Saturday, November 9, 2013

The Chapels of Metztitlan: Atecoxco


Formerly a visita of Metztitlan and now a dependency of nearby Metzquititlan, the little church of San Nicolás Atecoxco is one of the most delightful of the regional churches, distinguished by its fine architectural detail and prolific stone carving.

To the simple open chapel, dating from the mid 1500s, a broad, shallow nave with a classic rectangular front in the regional style was added, probably early in the following century.

Winged angel heads and fleurs de lis alternate around the grand archway of the original entry, which is set on jambs carved with twisting foliage that terminates in pomegranates on the capitals.
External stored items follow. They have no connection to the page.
# Neural-network predictions (not first-principles results)

Crystal	Space group	Functional	Estimated energy gap [eV]
Th2NiCoSn2	P-4m2	ML-hybrid DFT (HSE06)	0.06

Properties predicted by machine learning for possibly hypothetical materials.

ML-r2SCAN run on BaSr2OsH8 (P42/mmc), (101) surface, from the bulk band edges finished: valence band maximum below the vacuum level = 3.8 eV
cubic Ir(100) deposited on hexagonal AlN(10-10) by ML-r2SCAN+rVV10 with HSE06 band edges (remark: this method failed a lab check) → E_c − E_F at the interface 3.36 eV
ScGa7O12 in R3, (02-27) surface, from the bulk band edges by ML-HSE → IP 8.47 eV
a-Si0.43La0.38Al0.19O1.715 by ML-HSE (remark: a learned potential made the glass) → estimated electronic band gap taking tail states into account 5.69 eV
BeMoO4 in I-4, at 300 K by ML-r2SCAN+U → isotopically pure lattice thermal conductivity 4.0 W/m·K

Approximate values from a learned model for possibly hypothetical materials (not calculations)

Task: estimate the ML model of a dielectric-dependent hybrid + spin-orbit coupling result for the junction between PbHf$_{x}$Sn$_{1-x}$O$_{3}$ (x = 0.25) and NaNb$_{x}$Sb$_{1-x}$O$_{3}$ (x = 0.75) grown on SrTiO$_{3}$(001) (remark: this method failed a lab check).
Answer: hole barrier from PbHf$_{0.25}$Sn$_{0.75}$O$_{3}$ into NaNb$_{0.75}$Sb$_{0.25}$O$_{3}$ 0.95 eV

Task: estimate the ML model of a dielectric-dependent hybrid + spin-orbit coupling result for the junction between Ca$_{x}$Pb$_{1-x}$SnO$_{3}$ (x = 0.5) and lanthanum aluminate grown on LaAlO$_{3}$(001) (remark: this method failed a lab check).
Answer: hole barrier from Ca$_{0.5}$Pb$_{0.5}$SnO$_{3}$ into LaAlO$_{3}$ 1.09 eV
> what's the room-temperature ML-estimated formation enthalpy of U1.2Ti1.8O6?
-3.5 eV/atom
> what's the room-temperature ML-estimated atomic volume of InPt2U?
18.94 Å³ per atom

{"formula": "K₅PS₄Cl₂", "sg": "Amm2", "xc": "ML-r2SCAN+rVV10", "CBM effective mass [m0]": 1.1}
{"formula": "EuScS₃", "sg": "Pnma", "xc": "ML-r²SCAN", "formation energy from the elements [eV per atom]": -2.1}
{"formula": "tetragonal GeO₂(100) on a trigonal Si₃N₄(101̄0) substrate", "xc": "ML-r2SCAN+rVV10 with HSE06 band edges", "VBO (GeO₂ relative to Si₃N₄) [eV]": -2.1}
{"formula": "AlInP₂(100) [zincblende (110)] on a trigonal Pr₂O₃(0001) substrate", "xc": "ML-r2SCAN+rVV10 with HSE06 band edges", "remark": "4f levels left out", "VBO (AlInP₂ relative to Pr₂O₃) [eV]": 2.4}
{"formula": "Sr₅Zr₃Sn₂O₁₅", "sg": "P2₁/c", "xc": "ML-PBE0", "remark": "without LO-TO splitting", "top zone-centre optical mode [cm-1]": 807}
{"formula": "Hf₃Si₂/Ge(111) metal-semiconductor junction", "xc": "ML-r²SCAN", "interfacial energy σ [J m-2]": 0.8}
{"formula": "strontium arsenate", "sg": "R3̄m", "case": "nitrogen substituting for oxygen, in the growth environment that most promotes this defect", "xc": "ML-r2SCAN with HSE06 band edges", "remark": "further charges may be stable", "formation energy with the Fermi level at midgap [eV]": 2.9}
{"formula": "Hf2ZrSn3", "sg": "Pnma", "case": "(101) surface", "xc": "ML-r²SCAN", "surface energy γ [J m-2]": 1.1}
{"formula": "Hf2Se3SO16", "sg": "Pnma", "xc": "ML-r²SCAN", "ion-clamped dielectric constant": 3.0}
{"formula": "CoIr₃", "sg": "P6̄m2", "case": "iridium vacancy (V_Ir) diffusion, path: the easiest", "xc": "ML-r2SCAN on a learned potential's paths", "E_mig [eV]": 2.1}
{"formula": "Ba₂Ge₆O₁₃", "sg": "C2/m", "case": "neutral missing barium atom, Ba-rich chemical potentials", "xc": "ML-r2SCAN+U", "E_form [eV]": 9.5}
{"formula": "Mg4GeN4", "sg": "P21/c", "case": "(001) surface", "xc": "ML-r²SCAN", "E_vac − E_VBM [eV]": 4.0}
{"formula": "Ba₆Ca₅", "sg": "Immm", "xc": "ML-r²SCAN", "formation energy from the elements [eV per atom]": 0.0}
{"formula": "Sr₂Ti₄O₉Cl₂", "sg": "C2/m", "xc": "ML-r²SCAN", "CBM effective mass [m0]": 3}
{"formula": "Ti₂Pd₉Sn", "sg": "P4/mmm", "xc": "ML-r²SCAN", "plasma energy ħω_p [eV]": 2.2}
{"formula": "ordered Mg₀.₁₂₅Cd₀.₈₇₅Te", "sg": "F4̄3m", "case": "manganese substituting for cadmium", "xc": "ML-r2SCAN+rVV10 with HSE06 band edges", "remark": "further charges may be stable", "trap level E_t − E_v (0/+1) [eV]": 0.0}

Output of a DFT surrogate for materials that may not exist (not first-principles results).

With ML-r2SCAN, we obtain for BaSnSeO6 (P-31c, trigonal) (300 K) a lattice thermal conductivity along the c axis of 3.8 W/mK.
With ML-r2SCAN+rVV10, we obtain for MgCl2 (Pnnm, orthorhombic) (300 K) a lattice thermal conductivity along the c axis of 5.5 W/mK.
With ML-r2SCAN, we obtain for ThZrO4 (I4_1/amd, tetragonal) (300 K) a lattice thermal conductivity along the c axis of 7.6 W/mK.
With ML-r2SCAN+rVV10, we obtain for Sr2GaGeP (P2_1/m, monoclinic) (300 K) a lattice thermal conductivity along the c axis of 1.65 W/mK.
Calculations on Ga3TeSe3 (P4/nmm, tetragonal) (300 K) with ML-r2SCAN+rVV10 yield a lattice thermal conductivity along the c axis of 1.94 W/mK.
With ML-r2SCAN, we obtain for ordered Ga0.5Al0.5P (Pna2_1, orthorhombic) (300 K) a lattice thermal conductivity along the c axis of 49 W/mK.
With ML-r2SCAN+U, we obtain for DyTaTeO6 (P-31c, trigonal) (300 K) a lattice thermal conductivity along the c axis of 1.85 W/mK.
Calculations on NaSr3BiO6 (R-3m, rhombohedral) (300 K) with ML-r2SCAN yield a lattice thermal conductivity along the c axis of 3.6 W/mK.
With ML-r2SCAN+rVV10, we obtain for Rb2Hg3Se4 (Ibam, orthorhombic) (300 K) a lattice thermal conductivity along the c axis of 0.349 W/mK.
Calculations on BaAl2Si2O8 (Amm2, orthorhombic) (300 K) with ML-r2SCAN yield a lattice thermal conductivity along the c axis of 2.56 W/mK.
Calculations on SrZr2B2S6O2 (Pnma, orthorhombic) (300 K) with ML-r2SCAN yield a lattice thermal conductivity along the c axis of 1.43 W/mK.
With ML-r2SCAN+rVV10, we obtain for Ga2P2Te6 (R-3, rhombohedral) (300 K) a lattice thermal conductivity along the c axis of 0.41 W/mK.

Approximate values from a learned model for materials that may not exist.

| compound | functional | remark | density [g/cm³] |
|---|---|---|---|
| amorphous Mg51Nb49 oxide | ML-r²SCAN+rVV10 | a learned potential made the glass | 4.27 |
| amorphous Pd68Te32 oxide | ML-r²SCAN+rVV10 | a learned potential made the glass | 5.80 |
| amorphous Fe0.86Zr0.14 | ML-DFT (r2SCAN) | a learned potential made the glass | 7.51 |
| amorphous Sn46Zn27Ga27 oxide | ML-r²SCAN+rVV10 | a learned potential made the glass | 6.10 |
| amorphous Sb5Si95 | ML-r²SCAN+rVV10 | a learned potential made the glass | 3.74 |
| amorphous W56B34Mo10 | ML-DFT (r2SCAN) | a learned potential made the glass | 15.34 |
| amorphous zirconium hafnium oxynitride (Zr0.76Hf0.24O1.455N0.364) | ML-r²SCAN+rVV10 | a learned potential made the glass | 6.58 |
| amorphous Al0.93Hf0.07Ox | ML-r²SCAN+rVV10 | a learned potential made the glass | 3.79 |
| amorphous Fe0.74B0.26 | ML-DFT (r2SCAN) | a learned potential made the glass | 7.25 |
| amorphous Y44Zr32Nb14Mg10 oxide | ML-r²SCAN+rVV10 | a learned potential made the glass | 5.16 |
| amorphous Al41B35Te24 oxynitride with 20% N | ML-r²SCAN+rVV10 | a learned potential made the glass | 3.65 |
| amorphous Ti83Ba17 oxide | ML-r²SCAN+rVV10 | a learned potential made the glass | 4.26 |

 A great square alfiz above the doorway is again ornamented with winged angel heads, this time mixed with Augustinian escutcheons. It also encloses a pair of tequitqui style reliefs of the Christic monogram IHS held by more angels with elaborate, spread wings.
The plain inner doorway—a later addition—is also surmounted by a carved alfiz of undulating vines and complex rosettes.

A decorative frieze runs below the crenellated parapet of the church, also carved with winged angels displaying the Augustinian emblem of the pierced heart.

© Niccolo Brooker
 On the center battlement, another remarkable relief displays robed angels with raised, fan like wings displaying an escutcheon invoking the Holy Spirit. The presence of eleven heads inside the escudo suggests a reference to Pentecost, although the portrayal of the Habsburg Imperial insignia instead of or in place of the dove of the holy Spirit is strange.
An unusual third alfiz adorns the bell opening just below its upper cornice of the tower. Composed of fluted moldings, it encloses a trio of relief rosettes. A good sized cross in the Metztitlan style caps the tower.

The original sanctuary arch of the open chapel remains in place inside the church, carved much like the exterior archway and surmounted by part of an early mural of the Last Supper—one of the few fragments to survive of this formerly painted chapel, perhaps once adorned like its celebrated neighbor at Xoxoteco.